This question is difficult to answer because unfortunately, there were no details about his marking behavior provided. I don’t know if it’s truly a marking problem; nonetheless, as with all housetraining problems, you need to approach your dog’s situation just as you would a young, un-housetrained puppy. So please read the Housetraining Handout thoroughly, then get started on the program!
If it truly is marking, there are a few things that you can do along with the plan outlined on the handout. First, I’m assuming your dog is male; there are female dogs who territorially mark as well. If your dog is male and isn’t already neutered, have that done.
When you feed him, put his food in as many bowls as you can find; add just a bit of food in each bowl and place them everywhere he’s marked. Do this for at least a month. Does he mark after another dog has visited your home? If so, have the dogs play outside so he doesn’t feel the need to re-establish your home as his territory.

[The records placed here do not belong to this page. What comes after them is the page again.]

First-principles data

| compound | space group | system | theory | remark | result | measured |
|---|---|---|---|---|---|---|
| FeGe2F6 | P-1 | (001) biaxial strain, ε = -2% | r2SCAN+rVV10 | - | unit cell dimension a 4.917 angstrom; lattice parameter b 4.942 angstrom; length of lattice vector c 5.892 angstrom; crystallographic density D_x 3.972 g/cm³; average nearest-neighbor distance ⟨d_NN⟩ 1.885 angstrom; shortest center-to-vertex distance in the Fe coordination polyhedron 2.018 angstrom | - |
| quaternary Heusler MnRhCoSn | F-43m | - | DFT (r2SCAN) | - | unit cell dimension a 6.144 angstrom; crystallographic density D_x 9.608 g/cm³; average nearest-neighbor distance ⟨d_NN⟩ 2.660 angstrom | a = 6.149 Å (powder XRD) |
| NbTi3C2N2 | R-3m | P = 12 GPa | DFT (r2SCAN) | - | unit cell dimension a 3.021 angstrom; length of lattice vector c 29.61 angstrom; crystallographic density D_x 6.140 g/cm³; average nearest-neighbor distance ⟨d_NN⟩ 2.118 angstrom; shortest center-to-vertex distance in the Ti coordination polyhedron 2.108 angstrom; maximum distance from Ti to its first-shell neighbors 2.143 angstrom | - |
| Mn3Cr2V | P4/mmm | - | DFT (r2SCAN) | - | unit cell dimension a 2.813 angstrom; length of lattice vector c 8.434 angstrom; crystallographic density D_x 7.954 g/cm³; average nearest-neighbor distance ⟨d_NN⟩ 2.431 angstrom; shortest center-to-vertex distance in the Mn coordination polyhedron 2.425 angstrom; maximum distance from Mn to its first-shell neighbors 2.455 angstrom | - |
| C6F8O4 | P-1 | P = 1.5 GPa | rVV10 | - | unit cell dimension a 4.322 angstrom; length of lattice vector c 9.461 angstrom; crystallographic density D_x 2.452 g/cm³; average nearest-neighbor distance ⟨d_NN⟩ 1.318 angstrom; shortest center-to-vertex distance in the C coordination polyhedron 1.204 angstrom; maximum distance from C to its first-shell neighbors 1.482 angstrom | - |
| Fe2Nb2Sc2SiGe3 | Cm | (100) biaxial strain, ε = +1.5% | DFT (r2SCAN) | - | unit cell dimension a 9.904 angstrom; lattice parameter b 3.870 angstrom; length of lattice vector c 9.564 angstrom; crystallographic density D_x 6.533 g/cm³; average nearest-neighbor distance ⟨d_NN⟩ 2.457 angstrom; shortest center-to-vertex distance in the Si coordination polyhedron 2.243 angstrom | - |
| ordered HgSe0.75Te0.25 | R3m | (0001) biaxial strain, ε = -2% | DFT (r2SCAN) | - | unit cell dimension a 4.360 angstrom; length of lattice vector c 44.36 angstrom; crystallographic density D_x 7.958 g/cm³; average nearest-neighbor distance ⟨d_NN⟩ 2.679 angstrom; shortest center-to-vertex distance in the Hg coordination polyhedron 2.642 angstrom; maximum distance from Hg to its first-shell neighbors 2.822 angstrom | - |
| IrLaSi | P2_13 | P = 2 GPa | DFT (r2SCAN) | - | unit cell dimension a 6.378 angstrom; crystallographic density D_x 9.197 g/cm³; average nearest-neighbor distance ⟨d_NN⟩ 2.588 angstrom; shortest center-to-vertex distance in the Ir coordination polyhedron 2.326 angstrom; maximum distance from Ir to its first-shell neighbors 2.326 angstrom; change in cell volume -1.620 % | IrLaSi (P213) at ambient pressure: a = 6.363 Å (diffraction) |
| PbO2 (lead(IV) oxide) | Pnma | - | DFT (r2SCAN) | - | unit cell dimension a 8.101 angstrom; lattice parameter b 3.521 angstrom; length of lattice vector c 5.643 angstrom; crystallographic density D_x 9.871 g/cm³; average nearest-neighbor distance ⟨d_NN⟩ 2.216 angstrom | PbO2 (tetragonal, P42/mnm): density = 9375 kg/m³ (293 K) |
| C18H4Cl4As4S4 | P-1 | +1.5% strain applied along the [001] axis | r2SCAN+D3(BJ) | - | unit cell dimension a 7.145 angstrom; lattice parameter b 8.425 angstrom; length of lattice vector c 10.05 angstrom; crystallographic density D_x 2.413 g/cm³; average nearest-neighbor distance ⟨d_NN⟩ 1.456 angstrom; shortest center-to-vertex distance in the C coordination polyhedron 1.082 angstrom | - |
| C10H14FeN4O12 | P-1 | P = 2 GPa | r2SCAN+rVV10 | doubtful: two programs disagree under rVV10 | unit cell dimension a 4.876 angstrom; lattice parameter b 7.513 angstrom; length of lattice vector c 9.296 angstrom; shortest center-to-vertex distance in the Fe coordination polyhedron 2.012 angstrom; maximum distance from Fe to its first-shell neighbors 2.129 angstrom | C10H14FeN4O12 (P-1): a = 5.036, b = 9.626, c = 8.128 Å (292 K, X-ray diffraction, on the paper's own axes) |
| V2TiReS8 | Pmm2 | Pmm2 order with 57% unlike pairs | r2SCAN+D3(BJ) | - | unit cell dimension a 3.172 angstrom; lattice parameter b 12.05 angstrom; length of lattice vector c 5.522 angstrom; crystallographic density D_x 4.661 g/cm³; average nearest-neighbor distance ⟨d_NN⟩ 2.357 angstrom | - |
| Cu6Ge | R-3m | - | DFT (r2SCAN) | - | unit cell dimension a 4.076 angstrom; length of lattice vector c 17.51 angstrom; crystallographic density D_x 8.975 g/cm³; average nearest-neighbor distance ⟨d_NN⟩ 2.468 angstrom | - |
| SnNb5 | Cmmm | - | DFT (r2SCAN) | - | unit cell dimension a 4.622 angstrom; lattice parameter b 13.81 angstrom; length of lattice vector c 3.482 angstrom; crystallographic density D_x 8.717 g/cm³; average nearest-neighbor distance ⟨d_NN⟩ 2.846 angstrom | - |
| Cu4Ti3Co | P4mm | - | DFT (r2SCAN) | - | unit cell dimension a 3.661 angstrom; length of lattice vector c 7.814 angstrom; crystallographic density D_x 7.242 g/cm³; average nearest-neighbor distance ⟨d_NN⟩ 2.560 angstrom; shortest center-to-vertex distance in the Ti coordination polyhedron 2.589 angstrom; maximum distance from Ti to its first-shell neighbors 2.860 angstrom | - |
| Ga8TeSe4S3 | P3m1 | P = 2 GPa | HSE06+D3 | - | unit cell dimension a 3.693 angstrom; length of lattice vector c 31.02 angstrom; crystallographic density D_x 4.973 g/cm³; average nearest-neighbor distance ⟨d_NN⟩ 2.409 angstrom; shortest center-to-vertex distance in the S coordination polyhedron 2.356 angstrom; maximum distance from S to its first-shell neighbors 2.357 angstrom | - |
| PtRhCo8 | P4/m | +1% biaxial strain in the (001) plane | DFT (r2SCAN) | - | unit cell dimension a 5.793 angstrom; length of lattice vector c 3.532 angstrom; crystallographic density D_x 10.78 g/cm³; average nearest-neighbor distance ⟨d_NN⟩ 2.507 angstrom; shortest center-to-vertex distance in the Rh coordination polyhedron 2.560 angstrom; maximum distance from Rh to its first-shell neighbors 2.567 angstrom | - |
| La6PAs5 | C2/m | - | DFT (r2SCAN) | - | unit cell dimension a 7.564 angstrom; lattice parameter b 13.10 angstrom; length of lattice vector c 7.563 angstrom; crystallographic density D_x 5.825 g/cm³; average nearest-neighbor distance ⟨d_NN⟩ 3.071 angstrom; conventional-cell β 109.5 degrees | - |
| ordered Na0.8Li0.2I | R-3m | (11-20) biaxial strain, ε = -1% | hybrid DFT (HSE06) | - | unit cell dimension a 4.486 angstrom; length of lattice vector c 55.10 angstrom; crystallographic density D_x 3.768 g/cm³; average nearest-neighbor distance ⟨d_NN⟩ 3.146 angstrom; shortest center-to-vertex distance in the Na coordination polyhedron 3.195 angstrom; maximum distance from Na to its first-shell neighbors 3.229 angstrom | - |
| Ti2TaAl | P4/mmm | - | DFT (r2SCAN) | - | unit cell dimension a 3.293 angstrom; length of lattice vector c 6.240 angstrom; crystallographic density D_x 7.451 g/cm³; average nearest-neighbor distance ⟨d_NN⟩ 2.797 angstrom | - |
| ordered Ga0.875Al0.125N | Cm | P = 4 GPa | DFT (r2SCAN) | - | unit cell dimension a 21.26 angstrom; lattice parameter b 3.158 angstrom; length of lattice vector c 5.468 angstrom; crystallographic density D_x 5.871 g/cm³; average nearest-neighbor distance ⟨d_NN⟩ 1.920 angstrom; shortest center-to-vertex distance in the Al coordination polyhedron 1.884 angstrom | - |
| Bi2RuKO6 | R3 | (0001) biaxial strain, ε = -3.6% | DFT-PBEsol | - | unit cell dimension a 5.559 angstrom; length of lattice vector c 16.38 angstrom; crystallographic density D_x 7.436 g/cm³; average nearest-neighbor distance ⟨d_NN⟩ 2.063 angstrom; shortest center-to-vertex distance in the Bi coordination polyhedron 2.175 angstrom; maximum distance from Bi to its first-shell neighbors 2.523 angstrom | - |
| VMo2 | I4/mmm | - | DFT (r2SCAN) | - | unit cell dimension a 3.096 angstrom; length of lattice vector c 9.270 angstrom; crystallographic density D_x 9.076 g/cm³; average nearest-neighbor distance ⟨d_NN⟩ 2.673 angstrom; smallest separation between any molybdenum atom and another atom 2.673 angstrom | - |
| ordered In4.5Ga0.5Pb | P4/mmm | - | DFT (r2SCAN) | - | unit cell dimension a 5.081 angstrom; length of lattice vector c 12.47 angstrom; crystallographic density D_x 7.828 g/cm³; average nearest-neighbor distance ⟨d_NN⟩ 3.247 angstrom; shortest center-to-vertex distance in the Ga coordination polyhedron 3.180 angstrom; maximum distance from Ga to its first-shell neighbors 3.593 angstrom | - |
| Co4Zr3Si4 | Immm | - | DFT (r2SCAN) | - | unit cell dimension a 3.772 angstrom; lattice parameter b 6.426 angstrom; length of lattice vector c 12.66 angstrom; crystallographic density D_x 6.731 g/cm³; average nearest-neighbor distance ⟨d_NN⟩ 2.441 angstrom; shortest center-to-vertex distance in the Si coordination polyhedron 2.333 angstrom | - |
| Al7Ag | Fm-3m | - | DFT (r2SCAN) | - | unit cell dimension a 8.012 angstrom; crystallographic density D_x 3.832 g/cm³; average nearest-neighbor distance ⟨d_NN⟩ 2.833 angstrom | - |
| NiFeBaP2O8 | R3 | - | DFT (r2SCAN) | - | unit cell dimension a 4.834 angstrom; length of lattice vector c 23.36 angstrom; crystallographic density D_x 4.655 g/cm³; average nearest-neighbor distance ⟨d_NN⟩ 1.722 angstrom | - |
| Cu9Pd2Pt | P4/mmm | - | DFT (r2SCAN) | - | unit cell dimension a 3.681 angstrom; length of lattice vector c 11.04 angstrom; crystallographic density D_x 10.88 g/cm³; average nearest-neighbor distance ⟨d_NN⟩ 2.601 angstrom | - |
| InSbSe2 | P4/mmm | - | DFT (r2SCAN) | - | unit cell dimension a 4.202 angstrom; length of lattice vector c 5.884 angstrom; crystallographic density D_x 6.306 g/cm³; average nearest-neighbor distance ⟨d_NN⟩ 2.942 angstrom | - |
| Sc4SbTeSeS | P2/m | - | DFT (r2SCAN) | - | unit cell dimension a 6.863 angstrom; lattice parameter b 3.928 angstrom; length of lattice vector c 6.928 angstrom; crystallographic density D_x 5.081 g/cm³; average nearest-neighbor distance ⟨d_NN⟩ 2.706 angstrom; conventional-cell β 109.0 degrees | - |
| AlTeS | P2_1/c | - | DFT (r2SCAN) | - | unit cell dimension a 6.711 angstrom; lattice parameter b 4.587 angstrom; length of lattice vector c 9.125 angstrom; crystallographic density D_x 4.413 g/cm³; average nearest-neighbor distance ⟨d_NN⟩ 2.483 angstrom; conventional-cell β 90.21 degrees | - |
| Al3AuO6 | P-1 | - | hybrid DFT (HSE06) | - | unit cell dimension a 2.973 angstrom; lattice parameter b 5.041 angstrom; length of lattice vector c 6.898 angstrom; crystallographic density D_x 6.204 g/cm³; average nearest-neighbor distance ⟨d_NN⟩ 1.829 angstrom; shortest center-to-vertex distance in the Au coordination polyhedron 1.960 angstrom | - |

Is he marking near the front door after the UPS delivery person stops by? Or is he marking in any other situation where your dog feels his territory’s being invaded? If so, find a great way to change the marking to a good behavior, like going to his bed and waiting for you to release him. Teach him the “Go to Bed” command so he learns that it’s not his job to guard the front door.
You mentioned that he marks “all over the place;” is there a particular thing that triggers this behavior? Does it happen when guests are over, or when there’s construction going on nearby? Or does it happen when a dog just walked by the house? The next free day you have, try to ascertain any possible triggers by really paying attention to nearby sounds and activities. If you find any triggers, take him for a number of brief walks throughout the day each time you hear or think he hears some kind of activity near the house. Also, make sure your dog gets at least one hour of exercise every day; it’s much easier to train a calm dog!
Use the tips in both handouts I’ve mentioned and use positive reinforcement in your program. If you still need assistance after a few weeks, you’d greatly benefit from hiring a professional dog trainer or behavior consultant to come to your house to help you. A great place to start your trainer search is with American Pet Dog Trainers. Just click on “Trainer Search” and then type in your zip code – a list of nearby trainers will come up. Make sure to call at least three to five people before deciding on a trainer, and be sure the trainer is clear on the methods he or she uses; positive reinforcement and motivational techniques help build a wonderful relationship with your dog.